Mare Crisium is a large, dark oval, easily visible to the naked eye
The surface of the mare under direct illumination looks pretty flat. Only a handful of craters adorn the surface, confined to the edge regions. The most intrusive is 23km Picard, the centre of which is 98km from the nearest of Crisium’s shores. Picard has an age range of 1.1–3.2 billion years, but looks quite youthful, with a sharp, almost circular rim and a sublime interior of concentric terraces leading to a flat floor. A low central mountain (perhaps hill is a better term) complex covers a large section of this floor.
Closer to the western shore are two superb examples of flooded craters: 36km Yerkes and 31km Lick. Yerkes has a complete rim surrounding a smooth lava-filled floor. The remains of its central mountain complex can be seen poking above the surface at the crater’s centre. Lick’s rim is open to the north, its floor occupied by a curious area of criss-crossing rilles.
North of Picard is 18km Peirce, another well-preserved, sharp-rimmed crater. Peirce and Picard have been described as the eyes of a hedgehog, Crisium the body and the elevated mountainous western mare border the mouth. It’s worth taking a lot of time examining Crisium’s edge as it contains numerous high-altitude cliffs, mountains and valleys.

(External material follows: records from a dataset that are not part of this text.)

Calculated properties

At the PET-OMAD-S (machine-learned potential) level, HfRuPtSi2 (space group I-4m2) shows a bulk modulus of 200 GPa.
Hf4SiGe3O16 [P-43m]; r2SCAN0 (remark: doubtful: it includes the strain energy of another functional's geometry); energy of mixing from HfSiO4 and HfGeO4 in the F-43m structure: 1.313 meV/atom
Hf4Si3GeO16 [P-43m, cubic]; DFT (PBE); energy of mixing from HfSiO4 and HfGeO4 in the F-43m structure: 1.821 meV/atom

Within r²SCAN+rVV10, C12H8ClNO2S2 in P-1 is found to have a Vzz(N) of -2.23 ×10²¹ V/m², a ηQ(N) of 0.42, an absolute value of eQV_zz/h at the nitrogen nucleus of 1.10 MHz, a highest nuclear quadrupole resonance frequency of nitrogen of 0.943 MHz, a Vzz(Cl) of 34.3 ×10²¹ V/m² and a ηQ(Cl) of 0.10.
Within r2SCAN meta-GGA, Ce3AlCrS7 in P63 is found to have a Vzz(Al) of -0.37 ×10²¹ V/m², a ηQ(Al) of 0.00, an absolute value of eQV_zz/h at the aluminum nucleus of 1.33 MHz, a highest nuclear quadrupole resonance frequency of aluminum of 0.398 MHz, a Vzz(Cr) of 0.58 ×10²¹ V/m² and a ηQ(Cr) of 0.00.
Within r2SCAN meta-GGA, YNiRuGe2 in I-4m2 is found to have a Vzz(Y) of -3.12 ×10²¹ V/m², a ηQ(Y) of 0.00, a Vzz(Ni) of -1.36 ×10²¹ V/m², a ηQ(Ni) of 0.00, an absolute value of eQV_zz/h at the nickel nucleus of 5.32 MHz and a highest nuclear quadrupole resonance frequency of nickel of 2.66 MHz.
Within r2SCAN meta-GGA, Ca2MgIrO6 in C2/m is found to have a Vzz(Ca) of -2.53 ×10²¹ V/m², a ηQ(Ca) of 0.47, an absolute value of eQV_zz/h at the calcium nucleus of 2.50 MHz, a highest nuclear quadrupole resonance frequency of calcium of 0.523 MHz, a Vzz(Mg) of -0.36 ×10²¹ V/m² and a ηQ(Mg) of 0.73.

In addition, the apparently smooth floor is covered in beautiful examples of wrinkle ridges, best seen when the terminator is nearby.
Just to the west of Crisium is a problem feature for lunar imaging, the 28km ray crater Proclus. The ejecta rays from this feature blast towards the east, creating a distinctive pattern across Mare Crisium. It’s a problem because Proclus itself is very bright and causes issues with saturation level control when taking photos of the lunar surface.